Jeffrey Roemer was a police officer with the City of Dayton, Ohio. Roemer served in the Dayton Police Department’s canine unit. He filed a sweeping lawsuit against the City alleging varying degrees of harassment, including psychological intimidation, theft of personal property from his home, and compensation for his off-duty dog care activities under the Fair Labor Standards Act (FLSA).

A federal court rejected Roemer’s FLSA claim. While the Court agreed that Roemer’s off-duty dog care activities were compensable work under the FLSA, it cited a regulation from the Department of Labor that “because of the difficulty in determining the exact hours worked in circumstances where unsupervised employees can divide their time between work and personal pursuits, any reasonable agreement of the parties which takes into account all of the pertinent facts will be accepted.”

In the Court’s view, such a “reasonable agreement” had been reached between the City of Dayton and Roemer’s labor organization. The controlling collective bargaining agreement provides eight hours of compensatory time off per month for canine officers.

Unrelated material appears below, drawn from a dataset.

DFT results

Crystal; Space group; Theory; Remark; Enthalpy of mixing ΔH_mix from the P4/mmm end members BaCuO2 and BaCuS2 [meV/atom]
Ba2Cu2SO3; Fmmm; HSE06; doubtful: the cell and its end members may not have kept one structure; 149.4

The Court held that Roemer was required to prove that the agreement “provided an unreasonably short amount of time to perform the assigned tasks that constitute FLSA work and that there was an unreasonably small amount of non-monetary benefits to compensate for any time deficiency. The presence of a provision in a collective bargaining agreement such as the one at issue here is highly useful in determining how to measure an employee’s off-duty work that should be compensated pursuant to the FLSA because it demonstrates a mutual decision on reasonableness reached by the parties. Roemer does not challenge the reasonableness of the agreement.”

Roemer v. City of Dayton, 2007 WL 1956274 (S.D. Ohio 2007).